SQL-on-Hadoop solutions have been a growing force in the Big Data marketplace because of their ability to include a SQL layer, or even a full SQL database, on top of Hadoop. SQL-on-Hadoop delivers many benefits for Hadoop, such as integration with existing SQL and BI tools, as well as the bypassing the need to program in Java and MapReduce. SQL also eliminates the need to retrain armies of data and business analysts at many companies

With the increased traction of SQL-on-Hadoop technology, we are seeing more and more enterprises add it to their database environment. Increased adoption has led many companies to uncover similar issues as they transition workloads from familiar systems like Oracle, IBM DB2 and MySQL to the unfamiliar realm of Hadoop.

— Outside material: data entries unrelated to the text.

We ran r²SCAN on PdPtH6 in R-3 (ε_biax = -0.8% in the (10-10) plane) and found that its lowest optical-branch frequency at the BZ center (negative for an imaginary mode) is 126.3 cm^-1.
We ran r2SCAN+D3(BJ) on Sc4Se3SCl4 in Fmm2 (ε_biax = -1% in the (001) plane) and found that its lowest optical-branch frequency at the BZ center (negative for an imaginary mode) is 84.09 cm^-1.
When Ti5Ga in Cmmm (+2% [001] uniaxial strain) is calculated with r²SCAN, the lowest optical-branch frequency at the BZ center (negative for an imaginary mode) is 165.3 cm^-1.
When Sc4Al2CN in P-3m1 is calculated with PET-MAD-S 1.6 (machine-learned potential), the lowest optical-branch frequency at the BZ center (negative for an imaginary mode) is 68.94 cm^-1.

First-principles data

hcp metallic lithium, +3.6% biaxial (11-20) strain at constant perpendicular cell length / GGA-PBEsol (remark: without LO-TO splitting) / top zone-centre optical mode 283 1/cm
Ca2Mg4PBi3 (space group Cm) / LDA (remark: doubtful; without LO-TO splitting) / top zone-centre optical mode 307 1/cm
Sr₂NiCoO₆ (space group P4/mmm) / SevenNet-0 (machine-learned potential) (remark: without LO-TO splitting) / top zone-centre optical mode 456 1/cm
Na₂BiNbO₆ (space group R3), in the Na₂TaNbO₆ lattice / GGA-PBEsol (remark: without LO-TO splitting) / top zone-centre optical mode 826 1/cm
Calculations on the Cu3Au-type Pt3Zn (111) surface (6.7 Å thick film) with DFT (PBE) (remark: doubtful: it includes the strain energy of another functional's geometry) yield a γ_surf of 1.34 J/m2. Calculations on the Co2NiSi6 (001) surface in Immm (16.8 Å thick film) with MACE-MPA-0 (machine-learned potential) yield a γ_surf of 1.52 J/m2. With SevenNet-0 (machine-learned potential), we obtain for the 211 MAX phase Nb2AlC (10-10) surface (8.1 Å thick film) a γ_surf of 2.62 J/m2. With r2SCAN meta-GGA, we obtain for the (11-20) surface of CoNiGe2Si2 in R3m (5.8 Å film) (remark: doubtful: it includes the strain energy of another functional's geometry) a γ_surf of 1.39 J/m2. With SevenNet-l3i5 (machine-learned potential), we obtain for the Ga3Al2P4As (11-20) surface in R3m (5.9 Å thick film) a γ_surf of 0.80 J/m2. Calculations on the Au2Ag (010) surface in Immm (6.1 Å thick film) with EAM (force field) yield a γ_surf of 1.04 J/m2. With PET-OMat-S (machine-learned potential), we obtain for the (10-10) surface of PdNi in R-3m (5.4 Å film) a γ_surf of 1.71 J/m2. Calculations on the (11-20) surface of PtNiAl3 in P3m1 (8.3 Å film) with DFT (PBE) yield a γ_surf of 1.49 J/m2.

First-principles data

| crystal | space group | functional | result |
|---|---|---|---|
| V2La3N6 | I4/mmm | r²SCAN+SOC | DOS near E_F (about ±0.4 eV) 0.234 states/eV per atom |
| PdCo6 | R-3m | PBEsol | DOS near E_F (about ±0.4 eV) 1.076 states/eV per atom; spin polarization near E_F -62.25 %; maximum site-projected spin moment 1.762 Bohr magnetons |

With DFT (PBEsol), we obtain for Ga3AsN2 (010) in Cmc21 (film thickness 8.9 Å) a surface energy of 1.1 J/m².
Calculations on FeAl in Pm-3m with DFT (PBE) yield a total magnetic moment per atom of 0.4 μB/atom.
Calculations on MgCdTeS in Cm with DFT (PBE) yield an avg. distance from S to its 4 NNs of 2.545 Å and an avg. distance from Te to its 4 NNs of 2.825 Å.
Calculations on the neutral Bi self-interstitial in NaBi in P4/mmm (Bi-rich case, periodic cell with 32 atoms) with DFT (PBE) yield a ΔEf of 1.9 eV.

Calculated properties

| Crystal | Space group | Case | Functional | V/N [Å3/atom] | observed |
|---|---|---|---|---|---|
| In2Ga8As5Sb5 | Cm | -1% biaxial strain in the (001) plane | GGA-PBEsol | 26.4 | - |
| WP | P-6m2 | 2.5 GPa | DFT-LDA | 14.0 | WP (Pnma) at ambient pressure: volume = 14.39 Å³/atom (diffraction) |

{"compound": "CdSnP2 chalcopyrite", "method": "r²SCAN", "volume [A^3/atom]": 25.5}
{"compound": "intermetallic WAl", "space_group": "#129", "method": "r²SCAN", "volume [A^3/atom]": 15.3}
{"compound": "BiCuOTe", "space_group": "#129", "method": "r²SCAN", "volume [A^3/atom]": 19.5}
{"compound": "intermetallic YGa3", "space_group": "#194", "method": "r²SCAN", "volume [A^3/atom]": 19.2}
{"compound": "CaNi4P3 (calcium nickel phosphide)", "space_group": "#123", "method": "r²SCAN", "volume [A^3/atom]": 13.2}
{"compound": "SrWN3", "space_group": "P1", "method": "r²SCAN", "volume [A^3/atom]": 14.4}
{"compound": "SrMgAg2", "space_group": "P63/mmc", "method": "MS2", "volume [A^3/atom]": 25.7}
{"compound": "W2N3", "space_group": "C2/m", "method": "r²SCAN", "volume [A^3/atom]": 10.8}
{"compound": "RuSi2 (ruthenium silicide)", "space_group": "#64", "method": "r²SCAN", "volume [A^3/atom]": 13.9}
{"compound": "intermetallic Sc3Ga4", "space_group": "#71", "method": "r²SCAN", "volume [A^3/atom]": 18.6}
{"compound": "chromatite (CaCrO4)", "lab value": "volume 13.89 Å³/atom (diffraction)", "method": "r2SCAN+rVV10", "volume [A^3/atom]": 13.4}
{"compound": "intermetallic NbSn2", "space_group": "#70", "lab value": "volume 22.12 Å³/atom (diffraction)", "method": "r²SCAN", "volume [A^3/atom]": 22.5}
DFT results

We ran DFT-HSE06 on Y_Si in Si (silicon) (charge 0, spin 1/2, about C1 symmetry, nucleus: Si with 4 Si at 2.32 to 2.37 Å, 2.32 Å from the atom with the most spin) (remark: sensitive to the k-mesh; the isotropic part lacks core polarization) and found that its Fermi-contact hyperfine coupling a for silicon-29 is -30.9 MHz and its ²⁹Si anisotropic HFCC A_aniso (A∥ = A_iso + 2A_aniso) is -2.84 MHz.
Calculations on intermetallic InAuNiSn in P3m1 (ε_biax = -0.75% in the (11-20) plane) with DFT-r2SCAN yield a lattice parameter along the a axis of 4.139 angstrom, a lattice parameter c of 5.198 angstrom, a mass per unit volume of 10.44 g cm⁻³, an average nearest-neighbor distance ⟨dNN⟩ of 2.613 angstrom, a minimum first-shell coordination distance d_min of In of 2.656 angstrom and a longest In–neighbour distance in the first coordination sphere of 2.814 angstrom. Calculations on BaPdCuSi (barium palladium copper silicide) in R3m with DFT-PBEsol yield a bulk modulus B0 of 67 GPa. Calculations on Ta4NiCo in I422 (+0.5% uniaxial strain along [001]) with DFT-HSE06 yield a N(E) within ~0.2 eV of EF of 0.729 states/eV per atom, an E_strained − E_unstrained of 0.413 meV per atom and a uniaxial stress (tension positive) of 1.746 GPa. Calculations on InAl4P4Sb in R3m with DFT-r2SCAN yield a hole conductivity effective mass (directional harmonic mean) of 0.293 m₀. With MACE-MPA-0 (machine-learned potential), we obtain for CuAu-type MgIn (remark: without LO-TO splitting) a top zone-centre optical mode of 178 cm-1. With DFT-PBEsol, we obtain for InAlP₂ (indium aluminum phosphide) in P-4m2 a volume of 23 Å^3/atom. Calculations on TbCuP₂ (terbium copper phosphide) in I-4m2 with PET-OMat-S (machine-learned potential) yield an enthalpy of formation of -0.8 eV per atom. Calculations on LaCoP (lanthanum cobalt phosphide) in I4₁md (ε_biax = -0.8% in the (001) plane) with DFT-HSE06 yield a computed VBM–CBM gap of 0.0 eV. With AM05, we obtain for Zr₄GaZnC₂ (zirconium gallium zinc carbide) in P-6m2 a N(E) within ~0.2 eV of EF of 0.626 states/eV per atom. With OFR2, we obtain for intermetallic AuLiCu₂ in P4/mmm a volume of 13 Å^3/atom. Calculations on rock-salt InP in Fm-3m (-1.5% uniaxial strain along [111]) with DFT (LDA) yield a lowest optical-branch frequency at the BZ center (negative for an imaginary mode) of 178.4 cm-1. Calculations on cotunnite-type calcium difluoride with DFT-HSE06 yield a computed VBM–CBM gap of 9.8 eV. In the lab, CaF2 (Fm-3m) shows a band gap of 12.5 eV.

From data ingestion and data types to SQL coverage and joins, there are many issues that can slow – or prevent – users from seeing benefits of the new systems.
In this talk, we’ll review ten of the most common pitfalls that SQL-on-Hadoop users encounter, and then discuss how to avoid them. Topics that we’ll cover include:

  • How do I avoid constantly restarting ETL pipelines?
  • Why do my joins break and why I do I need so much memory?
  • Why does my storage footprint triple in size?
  • How can I express my query with limited dialects of SQL?
  • How can I clean my data without causing full data reloads?
  • How do I complete my ETL without causing reporting downtime?
  • How do I query across both structured and unstructured data?
  • When should I create schema or structure? On ingest? On read?

The goal of this talk is to provide current and future adopters of SQL-on-Hadoop solutions with valuable knowledge that will help them experience the value of SQL-on-Hadoop with greater ease of implementation and smoother ongoing operations.

Photo of Monte Zweben

Monte Zweben

Splice Machine Inc.

Monte Zweben is the CEO and co-founder of Splice Machine, provider of the only Hadoop RDBMS. A SQL-on-Hadoop solution, Splice Machine has helped many companies scale real-time applications using commodity hardware without application rewrites.

A technology industry veteran, Monte’s early career was spent with the NASA Ames Research Center as the Deputy Chief of the Artificial Intelligence Branch, where he won the prestigious Space Act Award for his work on the Space Shuttle program. Monte then founded and was the Chairman and CEO of Red Pepper Software, a leading supply chain optimization company, which merged in 1996 with PeopleSoft, where he was VP and General Manager, Manufacturing Business Unit.

In 1998, Monte was the founder and CEO of Blue Martini Software – the leader in e-commerce and multi-channel systems for retailers. Blue Martini went public on NASDAQ in one of the most successful IPOs of 2000, and is now part of JDA. Monte is also the co-author of Intelligent Scheduling and has published articles in the Harvard Business Review and various computer science journals and conference proceedings.

Zweben currently serves on the Board of Directors of Rocket Fuel Inc. as well as the Dean’s Advisory Board for Carnegie-Mellon’s School of Computer Science.